> **WORK INSTRUCTION**:
Using the text about the Agatha Christie mystery novel, answer these questions briefly.
1. On what date did the Collins Crime Club first publish the novel in the United Kingdom?
2. What are the names of the butler and the cook-housekeeper who meet the arriving guests?
3. In which room is Emily Brent found dead?

> **DOCUMENT EXCERPT**:
Agatha Christie - Ten Little Niggers 1939 UK
Ten Little Niggers 1939 UK

Ten Little Niggers is a mystery novel by the English writer Agatha Christie, described by her as the most difficult of her books to write. It was first published in the United Kingdom by the Collins Crime Club on 6 November 1939, after the children’s counting rhyme and minstrel song, which serves as a major plot element. The US edition was released in January 1940 with the title And Then There Were None, taken from the last five words of the song. Successive American reprints and adaptations use that title, though Pocket Books paperbacks used the title Ten Little Indians between 1964 and 1986. UK editions continued to use the original title until 1985.

And Then There Were None is the world’s best-selling mystery, and with over 100 million copies sold is one of the best-selling books of all time. The novel has been listed as the sixth best-selling title (any language, including reference works).

The plot is structured around the ten lines of the children’s counting rhyme “Ten Little Niggers” (“Ten Little Indians” or “Ten Little Soldiers” in later editions). Each of the ten victims – eight guests plus the island’s two caretakers – is killed in a manner which reflects one of the lines of the rhyme. Also killed, but off the island, is the island’s recent owner.

Plot Summary

[SPOILER ALERT]

These details correspond to the text of the 1939 first edition.
Eight people arrive on a small, isolated island off the Devon coast, each having received an unexpected personal invitation. They are met by the butler and cook-housekeeper, Thomas and Ethel Rogers, who explain that their hosts, Ulick Norman Owen and Una Nancy Owen, have not yet arrived, though they have left instructions.
A framed copy of an old rhyme hangs in every guest’s room, and on the dining room table sit ten figurines. After supper, a phonograph record is played; the recording accuses each visitor and Mr and Mrs Rogers of having committed murder, then asks if any of the “prisoners at the bar” wishes to offer a defence.
The guests discover that none of them know the Owens, and Mr Justice Wargrave suggests that the name “U N Owen” is a play on “Unknown”. Marston finishes his drink and promptly dies of cyanide poisoning. Dr Armstrong confirms that there was no cyanide in the other drinks and suggests that Marston must have dosed himself.
The next morning, Mrs Rogers is found dead in her bed, and by lunchtime, General MacArthur has also died from a heavy blow to the head. The guests realise that the nature of the deaths corresponds with the respective lines of the rhyme, and three of the figurines are found to be missing.
The guests suspect that U N Owen may be systematically murdering them and search the island, but find no hiding places. Since no one else could have arrived or departed the island unassisted, they are forced to conclude that one of the seven remaining persons must be the killer. The next morning, Mr Rogers is found dead at the woodpile, and Emily Brent is found dead in the drawing room, having been injected with potassium cyanide.

> **GIVEN DATA**:
Y -0.883 -3.229 -5.036
O 2.816 -7.952 -4.485
O -3.644 -6.632 -4.478
O 0.728 -1.703 -4.451
In -0.113 -10.968 -3.734
O -1.091 -6.979 -2.996
O 1.847 -5.651 -3.016
O -0.798 -3.738 -2.921
O 0.567 -12.489 -2.375
O 0.955 -9.64 -2.414
O -1.694 -10.757 -2.295
Y 2.476 -7.888 -2.246
Y -3.406 -6.413 -2.24
In -0.021 -5.473 -1.887
Y 0.815 -2.043 -1.94
O -0.696 -14.828 -1.572
O 3.573 -9.603 -1.562
O -2.986 -8.404 -1.596
Y 2.271 -11.308 -1.493
Y -0.876 -8.751 -1.462
Y -1.519 -12.842 -1.435
O 0.776 -7.221 -0.785
O -1.956 -5.274 -0.825
O 1.113 -4.055 -0.73

Y in place of one O atom (In6O35Y19, charge +1, atomic moments summing to 1.6 μB), loosely relaxed in r2SCAN:
60
Lattice="4.7601 -8.2447 0 -4.7601 -8.2447 0 0 0 -11.0646" pbc="T T T"
In 0.019 -0.062 -11.04
O -1.144 -12.343 -10.361
O 1.91 -11.194 -10.29
O -0.753 -9.204 -10.319
Y 0.851 -7.683 -9.782
O -3.632 -6.921 -9.782
Y -2.263 -5.161 -9.688
Y 1.494 -3.594 -9.635
O 0.638 -1.536 -9.609
O 3.167 -8.013 -9.534
Y -0.701 -14.095 -9.156
In 0.034 -10.902 -9.189
Y 3.294 -10.218 -8.808
Y -2.36 -8.553 -8.758
O -0.956 -6.781 -8.842
O -0.557 -3.979 -8.79
O 1.766 -5.789 -8.734
O 0.811 -12.734 -8.178
O -1.861 -10.759 -8.128
O 1.128 -9.325 -8.082
In 0.017 -5.49 -7.399
Y 2.695 -7.591 -7.261
O 3.383 -9.891 -6.643
O -2.526 -8.468 -6.586
O 0.678 -7.057 -6.082
O -1.631 -5.259 -6.054
Y 0.896 -13.236 -5.975
Y -2.32 -10.635 -5.956
O 0.987 -4.139 -5.985
Y 1.283 -9.352 -5.734
In -4.553 -8.125 -5.59
O -1.032 -12.363 -5.065
Y -0.902 -3.271 -5.11
Y -1.397 -7.305 -5.038
O 1.609 -11.382 -4.936
O -0.712 -9.491 -4.85
Y 2.182 -5.682 -4.906
O 2.624 -7.979 -4.519
O 0.738 -1.71 -4.498
O -3.472 -6.595 -4.375
In -0.057 -11.121 -3.594
O -1.116 -7.032 -2.857
O -0.749 -3.728 -2.933
O 1.89 -5.707 -2.803
O -1.703 -10.808 -2.29
O 1.03 -9.716 -2.323
Y 2.412 -7.934 -2.307
Y 0.86 -2.198 -2.31
O 0.591 -12.573 -2.195
Y -3.291 -6.391 -2.208
In -0.017 -5.481 -1.799
Y -0.89 -8.832 -1.45
Y -1.503 -12.86 -1.374
Y 2.344 -11.331 -1.414
O 3.724 -9.563 -1.36
O -3.119 -8.506 -1.386
O -0.666 -14.956 -1.258
O 0.784 -7.293 -0.816
O -1.894 -5.25 -0.764
O 1.102 -3.946 -0.713

Y in place of one O atom (In6O35Y19, charge +3), loosely relaxed in r2SCAN:
60
Lattice="4.7601 -8.2447 0 -4.7601 -8.2447 0 0 0 -11.0646" pbc="T T T"
Y 0.897 -13.33 -10.987
O -1.096 -12.545 -10.423
O -0.804 -9.24 -10.306
O 1.881 -11.479 -10.246
O 0.593 -1.399 -9.889
Y 1.425 -3.541 -9.77
Y 0.847 -7.692 -9.701
O 3.077 -7.979 -9.607
O -3.66 -6.685 -9.497
In -0.067 -10.916 -9.129
O 1.658 -5.666 -8.912
Y 3.332 -10.035 -8.846
Y -2.474 -8.576 -8.849
Y -0.998 -14.349 -8.617
Y -2.201 -5.12 -8.584
O -0.454 -3.839 -8.62
O -0.926 -6.899 -8.549
O -2.006 -10.788 -8.204
O 1.169 -9.469 -8.193
O 0.532 -12.669 -7.984
In 0.323 -5.523 -7.339
O 3.582 -9.821 -6.662
O -2.898 -8.525 -6.68
O -0.843 -14.755 -6.519
O -1.749 -5.236 -6.358
Y -2.362 -10.692 -5.998
Y 1.473 -9.195 -5.999
O 0.69 -7.087 -5.982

> **YOUR SOLUTION**:
1. 6 November 1939
2. Thomas and Ethel Rogers
3. The drawing room